Tuesday, September 11th, 2007

We shared the Dell case study showing the apparent association between customer recommendation and stock price with Peter Hutton of Brand Energy Research writes:

Thanks for sending me this.

Yes, I am familiar with Reichheld’s NPI. Curiously enough, I developed my own advocacy scale, with a net advocacy score, 12 years ago, before Reichheld came to prominence with the book ‘The Loyalty Effect’ published in 1996, I believe.

The NPI has been much criticised not least recently by a chap called Tim Keiningham who looked at Reichheld’s own data and found that the conclusions he asserted in his book just did not follow from the data and analysis that he had used!

This did not surprise me too much since, when I was at MORI, I tried unsuccessfully to find positive correlations between net advocacy and growth (of profit, sales or whatever) and concluded it was for two main reasons:

1. It is rare, and generally impossible, to find survey data and financial data that also have exactly common fields and in sufficient quantity– e.g. time period and business unit – to run robust correlation analyses. Customer satisfaction surveys are often conducted in discrete time periods that do not correspond to the business accounting periods. Moreover, they are normally undertaken for business sub units or products/services whose financial performance is not necessarily separable from other areas of activity in the business’s accounts and/or where spending in one period is not necessarily designed to have an impact until some time later (e.g.
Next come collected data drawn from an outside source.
A fitted model's guesses.

| Compound | Space group | Case | Functional | Result |
|---|---|---|---|---|
| PaCo2La | Fm-3m | (331) surface | ML-DFT-r2SCAN | work function 2.8 eV |
| MnHfRuO$_{6}$ | P4mm, No. 99 | - | ML-r2SCAN+U | electron effective mass m* 1.8 m₀ |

Output of a DFT surrogate:

ML-r²SCAN with HSE06 band edges run on LaPd3 contact to InAlAs2(110) (remark: this method failed a lab check) finished: Schottky barrier Φn = 0.55 eV
ML-r²SCAN with HSE06 band edges run on Ir2Si contact to GaAs(001) (remark: this method failed a lab check) finished: Schottky barrier Φn = 0.68 eV
ML-r²SCAN with HSE06 band edges run on SnP3 contact to 3C-SiC(110) (remark: this method failed a lab check) finished: Schottky barrier Φn = 0.16 eV
ML-r²SCAN with HSE06 band edges run on LaIr2 contact to InGaAs2(110) (remark: this method failed a lab check) finished: Schottky barrier Φn = -0.14 eV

Predictions of a model fitted to DFT for real and hypothetical materials (not first-principles results):

ML-r2SCAN+rVV10 predicts that KLiIn2SeS3 (C2) has a Debye temperature θD from the average phonon frequency of 355 K.
ML-r²SCAN predicts that C1 Cr1 P1 (Pnma) has a largest sphere-integrated spin magnetic moment of 1.5 Bohr magnetons.
ML-r²SCAN gives LaAgAu2 (Pmmn) a −ε1/ε2 at 633 nm of 0.6.
ML-r²SCAN predicts that RhPd6Zn (P4/mmm) has a density of states at the Fermi level of 1.0 per eV per atom.
ML-PBEsol+U gives Fr2 O18 Rb1 Ta3 W3 (Pnma) a frequency of the highest polar LO mode of 980 cm^-1.
ML-r²SCAN predicts that Cr4 Si1 Ta1 (P4/mmm) has an imaginary part of the relative permittivity at 633 nm of 31.
ML-r²SCAN gives SrIr2Ge (R-3m) a mean ε2 over 800–2500 nm (interband only, no Drude term) of 38.
ML-r2SCANh predicts that O4 Pb1 V1 (I4_1/amd) has a saturation magnetization of 0.01 T.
TlMoO4H (P3m1) was studied in ML-DFT (r2SCAN), where its ε_s equals 13.5.
Within an ML model of a learned potential, a-Si–Y–Ta–O (24.8 at.% Si, 8.3 at.% Y, 1.4 at.% Ta and 65.5 at.% O) is found to have a ρ of 3.11 g/cm^3.
O-site N (NO) in rhombohedral MgTiO3 (R3c) (in the growth environment that most promotes this defect) was studied in ML-r²SCAN with HSE06 band edges (remark: further charges may be stable), where its E_form (E_F at midgap) equals 2.28 eV.
trigonal Ba4Zn2TeSO12 (P3m1) was studied in ML-DFT (r2SCAN), where its bulk modulus B equals 106 GPa.
cubic Bi4Si3O12(110) on top of tetragonal BaTiO3(110) was studied in ML-r²SCAN+rVV10 (remark: this method failed a lab check), where its interfacial work of separation equals 1.20 J/m^2.
a-SbTeSe (atomic ratio Sb:Te:Se = 37:36:27) was studied in ML-r²SCAN+rVV10 (remark: a learned potential made the glass), where its Young's modulus E equals 20.3 GPa.
O and Se on each other's sites in Dy2O2Se (P-3m1) (charge: 0) was studied in ML-DFT (r2SCAN), where its antisite pair formation energy (nearby sites) equals 3.94 eV.
Within ML-r²SCAN+rVV10, LiRh5In6 (Pmmn) is found to have a ΔH_f of -0.50 eV per atom.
| crystal | symmetry | system | theory | remark | formation energy at the VBM for charge state 0 [eV] |
|---|---|---|---|---|---|
| BaMgAsF | #129 | substitutional O on the F site, in the growth environment that most promotes this defect | ML-r²SCAN with HSE06 band edges | further charges may be stable | 2.10 |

R&D, recruitment, marketing etc).

2. What drives value creation in a business is very complex. In the long term, of course, more loyal customers will enable you to grow faster; but so too will a lot of other things – properly structured financing, favourable market conditions, weak competition, well motivated staff with the right skills, clear business strategy, effective advertising/marketing, sound leadership and management and so on. All are necessary but none are sufficient on their own to achieve outstanding performance. In that light it is no surprise that one factor – customer loyalty as reflected in the NPI – has no correlation with growth.

However, that does not detract from the value of the idea underlying the NPI. In my experience knowing that you have x% advocates and y% detractors is very important and should be a key focus for top management. But the most valuable questions, as you imply in your piece, are those that reveal what is driving your scores up or down. They are the only ones you can actually act on and are therefore arguably the Ultimate Questions.

This is what I wrote to him in response:

Thank you for this very thoughtful response. We have a lively debate on the NPI with Justin Kirby of “Connected Marketing” fame. He makes the same point as Tim Keiningham, broadly.

Fred Reichheld may have over-stated the case when he entitled that book “The ONE number you need to grow”! Clearly you need to have other things in place to execute. A company can promote warm feelings but it takes marketing professionalism to turn that into a world-beating brand.

My hunch is that online monitoring solves some (but not all) of the sample bias issues associated with using NPI off-line and that it adds an interesting additional value which is that it provides an index of

A) voluntary, spontaneous endorsement or criticism
B) explanations for that endorsement

which goes very much to the heart of what businesses are looking for when they want to create word of mouth marketing campaigns.